Greedy Algorithm - 2 - Minimum Spanning Tree
Minimum Spanning Tree (MST)
Given an undirected connected graph $G$:
- The edges are labelled by weight
Spanning tree of $G$:
A tree containing all vertices in $G$.
Minimum spanning tree of $G$:
- A spanning tree of $G$ with minimum weight.
Example
Undirected connected graph $G$:
graph LR
a ---|2| b
b ---|3| c
a ---|3| c
b ---|2| d
c ---|1| d
Spanning trees of $G$:
graph LR
a ---|2| b
b ---|3| c
b ---|2| d
graph LR
a ---|2| b
b ---|2| d
c ---|1| d
graph LR
b ---|3| c
a ---|3| c
c ---|1| d
There are $m\choose{n-1}$ (choose) possible spanning trees, where $m$ is the number of edges in the original graph and $n$ is the number of nodes.

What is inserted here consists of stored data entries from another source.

Calculated properties

crystal  symmetry  system  theory  remark  result
Ca2Pd5PtAl4  Cmmm  -  HSEsol  doubtful  density of electronic states g(E) within roughly 0.4 eV on either side of the Fermi level 0.204 states/eV per atom
calcium manganese antimonide (CaMn₂Sb₂)  P3̄m1, trigonal  (112̄0) surface, 4.2 Å film  DFT-PBEsol  not the ground state  surface formation energy 0.69 J/m^2
Ba2Lu2CuAgS6  Amm2  -  DFT-HSE06  -  onset of the high-absorption region (α ≥ 10/μm) 3.959 eV; spectral reflectance at 589 nm 21.11 %; real part of the complex refractive index at 589 nm 2.700; extinction coefficient at 589 nm 0.000; real part of the complex refractive index at 193 nm 2.286; extinction coefficient at 193 nm 1.636
hafnium niobium tin sulfide (HfNbSn₂S₈)  Pm, monoclinic  -  r2SCAN+SOC  -  density of electronic states g(E) within roughly 0.4 eV on either side of the Fermi level 0.265 states/eV per atom
cesium lead thallium bromide (CsPbTlBr₆)  P312, trigonal  (112̄0) surface, 7.5 Å film  r2SCAN+rVV10  doubtful: it includes the strain energy of another functional's geometry  surface formation energy 0.11 J/m^2
magnesium hafnium carbide (MgHf₂C)  R3m, rhombohedral  Cl_C defect, 1 in 7  r2SCAN+SOC  -  density of electronic states g(E) within roughly 0.4 eV on either side of the Fermi level 0.541 states/eV per atom
manganese silicide (Mn₅Si)  P4/mmm, tetragonal  -  DFT-PBEsol  -  net spin moment 0.44 μB per atom
barium gadolinium oxide (BaGdO₂)  C2/m, monoclinic  -  PET-OMat-S (machine-learned potential)  -  atomic volume 17.9 Å^3/atom
cesium gold bromide (Cs₂AuBr₇)  I4/mmm, tetragonal  -  DFT-HSE06  doubtful  orientationally averaged effective hole mass (harmonic average) 0.937 m0
Ga3Al2NP4  -  (010) film, about 8 Å thick (on the ordered crystal's own axes), with Sb for the outermost P  DFT-HSE06  -  E_vac − E_CBM 3.62 eV
As₂CdO₇Zn  P1, triclinic  -  DFT-r2SCAN  -  orientationally averaged effective hole mass (harmonic average) 1.800 m0
Ni2HfGe2  I4/mmm  (100) surface, 3.8 Å film  DFT-r2SCAN  -  surface formation energy 1.68 J/m^2
scandium gallium oxide (Sc₃GaO₆)  Cmc2₁, orthorhombic  Cd_Ga defect, 1 in 4  DFT-r2SCAN  -  total spin magnetic moment of the cell 1 μB; max. atomic spin moment ms 0.339 μB
titanium(IV) oxide-II  Pbcn, orthorhombic  Re_Ti defect, 1 in 8  DFT-HSE06  -  cell length a 4.533 Å; lattice constant b 5.510 Å; lattice parameter c 4.921 Å; mean distance between the dopant and its 6 nearest neighbours 2.001 Å; per-atom volume change ΔV/V0 1.337 %
platinum indium antimonide (Pt₃In₂Sb)  Cmcm, orthorhombic  (010) surface, 3.5 Å film  DFT-r2SCAN  -  mean nearest-neighbour distance 2.647 Å; geometric slab thickness excluding atomic radii 2.964 Å; shortest interatomic distance d_min 2.607 Å
hexagonal chromium heminitride  -  -  SCAN  -  density of electronic states g(E) within roughly 0.4 eV on either side of the Fermi level 1.027 states/eV per atom
lithium magnesium nickel hydride (Li₂MgNi₃H₉)  P3̄m1, trigonal  -  DFT-PBEsol  -  density of electronic states g(E) within roughly 0.4 eV on either side of the Fermi level 0.134 states/eV per atom; ΔE_mix vs. Pm3̄m LiNiH₃ and Pm3̄m MgNiH₃ -22.90 meV per atom
lanthanum ruthenium telluride (La₃RuTe₂)  I4/mmm, tetragonal  Ba_La defect (6-fold site), 1 in 15  DFT-r2SCAN  -  cell length a 4.552 Å; lattice parameter c 18.85 Å; mean distance between the dopant and its 6 nearest neighbours 3.669 Å; per-atom volume change ΔV/V0 0.889 %
Ag₂Au₂Mg₂ScZr  P4̄m2, tetragonal  Na_Zr defect, 1 in 4  DFT-PBEsol  -  substitutional energy 0.93 eV
thallium cadmium chromium chloride (TlCdCrCl₆)  P312, trigonal  (112̄0) surface, 13.0 Å film  optB88-vdW  -  max. atomic spin moment ms 2.792 μB
hexagonal zirconium(II) oxide  P6̄2m, hexagonal  Ag_Zr defect (6-fold site), 1 in 18  DFT-PBEsol  -  substitutional energy 4.75 eV
palladium lead fluoride (PdPbF₆)  R3̄m, rhombohedral  -  r2SCAN50  -  computed largest energy gap near the Fermi level 6.437 eV; computed highest occupied to lowest unoccupied eigenvalue gap 6.437 eV
zirconium zinc cadmium oxide (Zr₈Zn₃CdO₂)  P1, triclinic  -  HSE12s  -  density of electronic states g(E) within roughly 0.4 eV on either side of the Fermi level 0.573 states/eV per atom; ΔE_mix vs. C2/m Zr₄Zn₂O and C2/m Zr₄Cd₂O 10.01 meV per atom
(100)-oriented La₂MgO₆Si surface  I4/m, tetragonal  5.4 Å film  optPBE-vdW  -  E_vac − E_CBM 2.44 eV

Minimum spanning tree of $G$:
graph LR
a ---|2| b
b ---|2| d
c ---|1| d
This tree has the smallest total weight.
Kruskal’s Algorithm
The idea is to select edges from smallest to largest weight until the MST is made.
Example
graph LR
a ---|4| b
b ---|11| h
a ---|8| h
h ---|7| i
b ---|8| c
i ---|2| c
h ---|1| g
c ---|7| d
d ---|14| f
c ---|4| f
g ---|2| f
d ---|9| e
f ---|10| e
- Arrange edges from smallest to largest weight.

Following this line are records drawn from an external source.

Simulation summary

Task: estimate the DFT-HSE06 result for the (10-10) surface of CoSn (P63/mmc) (10.0 Å film).
Answer: work function 4.17 eV

Q: What does r2SCAN+rVV10 give for a (100)-oriented surface of AlCo3Ti2 (Cmmm) (6.2 Å film) (remark: doubtful)?
A: The work function is 4.59 eV.

Task: estimate the MS1 result for a (001)-cut slab of NiIr2Ge4 (about 11 Å thick (on the ordered crystal's own axes)).
Answer: work function 4.73 eV

Task: estimate the DFT (LDA) result for a sheet of GaSnTe (R-3m) (2 layers) (remark: doubtful).
Answer: work function 4.43 eV

Q: What does HSEsol give for a (010)-oriented surface of PtSbSe (Pmn2_1) (5.2 Å film) (remark: doubtful)?
A: The work function is 4.20 eV.

Task: estimate the DFT (LDA) result for a (11-20)-oriented surface of BiAuSr (P6_3mc) (12.1 Å film).
Answer: work function 3.44 eV

Q: What does DFT-PBEsol give for a (110)-oriented surface of FeMnTi2 (P4/mmm) (8.3 Å film)?
A: The work function is 4.64 eV.

Task: estimate the DFT-PBEsol result for a (11-20)-oriented surface of AgScGe (P-6m2) (10.8 Å film).
Answer: work function 4.36 eV

Task: estimate the DFT-r2SCAN result for a (110)-oriented surface of SnAu (P4/mmm) (9.7 Å film).
Answer: work function 4.38 eV

Task: estimate the DFT-r2SCAN result for a (110)-oriented surface of Ni2Pt5Co2Fe (P4/mmm) (3.8 Å film).
Answer: work function 5.18 eV

Task: estimate the r2SCAN+SOC result for the (100) surface of WPt5 (Cmmm) (7.8 Å film).
Answer: work function 5.37 eV

Task: estimate the DFT-PBEsol result for a (001)-oriented surface of NbTaC2 (I4_1/amd) (8.9 Å film).
Answer: work function 3.67 eV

- Select edges from smallest to largest, provided that they don’t make a cycle.
| ✓ | (g, h) | 1 |
|---|---|---|
| ✓ | (c, i) | 2 |
| ✓ | (f, g) | 2 |
| ✓ | (a, b) | 4 |
| ✓ | (c, f) | 4 |
| ✓ | (c, d) | 7 |
| Makes cycle | (h, i) | 7 |
| ✓ | (a, h) | 8 |
| Makes cycle | (b, c) | 8 |
| ✓ | (d, e) | 9 |
| Makes cycle | (e, f) | 10 |
| Makes cycle | (b, h) | 11 |
| Makes cycle | (d, f) | 14 |
This gives the following tree:
graph LR
a ---|4| b
a ---|8| h
i ---|2| c
h ---|1| g
c ---|7| d
c ---|4| f
g ---|2| f
d ---|9| e
Order of edges selected:
(g, h), (c, i), (f, g), (a, b), (c, f), (c, d), (a, h), (d, e)

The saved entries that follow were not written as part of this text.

Computed values

formula & space group & system & theory & remark & result \\
\hline
rhombohedral Bi2S3 & #166 & freestanding sheet, number of layers: 1 & r2SCAN+D3(BJ) & - & cleavage energy 0.30 J/m^2 \\
orthorhombic WIrO5 & #38 & neutral Ir(W) defect, 28-atom host supercell, chemical potentials taken from the elemental phases & PBEsol & - & E_f 5.29 eV \\
rhombohedral ScInO3 & #161 & - & MACE-MPA-0 (machine-learned potential) & without LO-TO splitting & maximum zone-center phonon frequency (no LO-TO splitting) 606 1/cm \\
rhombohedral Ge2S3Se & #166 & - & r2SCAN & - & bulk modulus B 57 GPa \\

[DFT (PBEsol)] Sn [Fm-3m]: C44 = 19.30 GPa
[DFT (PBE)] CaF2-type cobalt disilicide: C44 = 83.35 GPa; vs observed: C44 = 84 GPa (single crystal, 298 K, ultrasonic)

This algorithm is greedy as it chooses the smallest wight edge to be included in the MST.
Pseudo Code
Given an undirected connected graph $G=(V,E)$:
T = Ø
E' = E // E' is the set of all edges
while E' != Ø do
begin
pick an edge e in E' with minimum weight
if adding e to T does not form cycle then
add e to T // This is the same as T = T ∪ {e}
remove e from E' // This is the same as E' = E' \ {e}
end
Determining Whether Cycles are Formed
When we consider a new edge $e=(u, v)$, there may be three cases:
- At most one of $u$ and $v$ is end point of an already chosen edge.
- No cycle
- $u$ and $v$ both belong to the same partial tree that has been already chosen.
- Cycle
- $u$ and $v$ belong to two separate partial trees that have been already chosen.
- No cycle
Time Complexity
The time complexity is:
\[m(m+n)\]This will give a big-o notation of:
\[O(m^2)\]Optimising Pseudo Code
- You can stop earlier if you know that you have the correct number of edges.
- You can also presort the edges.
With these two the time complexity is:
\[O(m\log m)+O(mn)\]